The company completed more than 3,800 transactions with more than 3,100 customers during the quarter, including hyperscalers and AI users. Equinix also reported that its monthly recurring revenue (MRR), a primary indicator of long-term value for the REIT, grew 12 percent year-over-year.

And roughly 60 percent of Equinix’s largest deals in the first quarter were tied to AI.

“A year ago, (conversations with customers) were about piloting AI,” Fox‑Martin said. “Now, our conversations are focused on enterprise-wide adoption at scale. … Eight of the top 10 AI model providers and four of the top five neo-clouds are actively expanding with Equinix.”

Stabilized data centers in Equinix’s portfolio were approximately 82 percent utilized and generated 6 percent year-over-year revenue growth, the firm said.

On the investment front, Equinix continued to scale aggressively. Total capital expenditures reached $1.26 billion in the quarter, including $1.22 billion of nonrecurring expansion tied to new data center development and capacity buildout. The company also announced a definitive agreement with Canada Pension Plan Investment Board to acquire atNorth.

Despite the heavy investment, the company maintained a strong balance sheet, with approximately $7.1 billion in available liquidity.
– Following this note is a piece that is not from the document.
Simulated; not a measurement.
{"molecule": "C(OH)2", "what": "The cross section and rate for the ionisation of dihydroxocarbon by electrons, with its polarisability, in the gas", "formula": "CH2O2", "ligands": {"OH": "hydroxo"}, "about": "Each species is calculated as one molecule in vacuum, in its lowest form found. Molecules are chosen to fill series, and some have never been made.", "series": ["The ions of M(OH)2, in the gas", "The ions of CX2, in the gas"], "method": {"structure": "The lowest form found of the neutral, a singlet, from starts that the learned potential OrbMol-v2 proposed. It was relaxed in ωB97X-D3(BJ), in PySCF.", "cross_section": "The binary-encounter-Bethe (BEB) model of Kim and Rudd (Phys. Rev. A 50, 3954), a formula with no fitted constant, on the binding and kinetic energies of Hartree–Fock orbitals from PySCF 2.15.1. Those are in def2-TZVP. The highest level is moved to ωB97M-V's vertical ionisation energy, and the others keep Hartree–Fock's, which are often too deep. The rates depend strongly on those levels, so they're rougher than the peak. It's the total over all the ions that a collision gives, but leaves out excitation followed by autoionisation.", "dipole_and_polarisability": "ωB97M-V without its VV10 term, in PySCF, with all electrons in x2c-TZVPPall and diffuse functions. The polarisability is the electronic part alone, from the dipole in small static fields."}, "checks_against_measurements": ["On 21 measured peak cross sections of main-group molecules (organics, etchants and a few radicals), BEB is off by a mean of 1.41 Å² (15.7%), which passes the limit of 20% that was set beforehand, as do its trends. It had no case like this one, so this counts as unchecked.", "The rates, and the cross sections away from the peak, aren't checked.", "On 16 measured polarisabilities (of hydrides, halides, three metallocenes and OsO4), ωB97M-V is off by a mean of 0.31 Å³ (3.6%), which passes the limit of 6% that was set beforehand, as do its trends. It had no case like this one, so this counts as unchecked."], "vertical_ionisation_energy_eV": {"ωB97M-V": 9.86, "PBE0-D3(BJ)": 9.63, "r²SCAN-D4": 9.44, "B2GP-PLYP-D3(BJ)": 9.71, "CCSD(T)": 9.83}, "Hartree–Fock_orbitals_[binding_eV,kinetic_eV,electrons]": [[10.7, 47.0, 2, "moved to the ionisation energy"], [14.4, 64.1, 2], [17.2, 52.0, 2], [17.3, 63.6, 2], [19.2, 57.4, 4], [24.4, 55.6, 2], [37.9, 74.8, 2], [40.4, 68.6, 2], [308.7, 436.4, 2], [561.0, 794.4, 4]], "BEB_cross_section_Å²": {"10 eV": 0.0145, "12 eV": 0.234, "15 eV": 0.567, "20 eV": 1.31, "30 eV": 2.89, "50 eV": 4.47, "70 eV": 5.04, "100 eV": 5.18, "200 eV": 4.44, "500 eV": 2.78, "1000 eV": 1.73}, "its_peak": {"eV": 93, "Å²": 5.18}, "BEB_rate_coefficient_for_Maxwellian_electrons_m³_per_s": {"kT = 2 eV": {"value": 1.1e-16, "with_the_methods'_highest_and_lowest_ionisation_energies": [1.1e-16, 1.4e-16]}, "kT = 3 eV": {"value": 8.1e-16, "with_the_methods'_highest_and_lowest_ionisation_energies": [8.1e-16, 9.7e-16]}, "kT = 5 eV": {"value": 5.3e-15, "with_the_methods'_highest_and_lowest_ionisation_energies": [5.3e-15, 5.8e-15]}, "kT = 10 eV": {"value": 2.9e-14, "with_the_methods'_highest_and_lowest_ionisation_energies": [2.9e-14, 3.1e-14]}}, "in_ωB97M-V": {"dipole_moment_D": 0.58, "mean_polarisability_Å³": 3.77}, "atoms_in_ωB97X-D3(BJ)_Å": "C 0.000 0.000 0.000; O 0.209 -0.742 -1.075; H 0.526 -0.146 -1.761; O -0.433 -0.843 0.922; H -0.592 -0.322 1.717", "run_times": ["ωB97X-D3(BJ) relaxations of a neutral species, with its vibrations, and its single points in four functionals and with spin–orbit coupling, and its ions at that structure, its Hartree–Fock orbitals and its dipole in small fields, in PySCF (5 atoms): 217 s on 4 vCPUs (AMD EPYC)."]}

Equinix now operates 281 data centers across 77 markets globally, with roughly 3 gigawatts of developable capacity supported by land under control.

Looking ahead, Equinix raised its 2026 guidance across several key metrics. The company now expects revenue between $10.14 billion and $10.24 billion, representing roughly 10 to 11 percent annual growth, while adjusted EBITDA is projected to reach up to $5.25 billion. AFFO guidance was also increased to a range of $4.20 billion to $4.28 billion, for a roughly 9 to 11 percent increase year-over-year.

With AI workloads accelerating demand, the company will continue doubling down on both capacity expansion and product innovation. However, that strategy comes with rising capital intensity. Total expected capital expenditures for 2026 are projected to reach roughly $4.1 billion.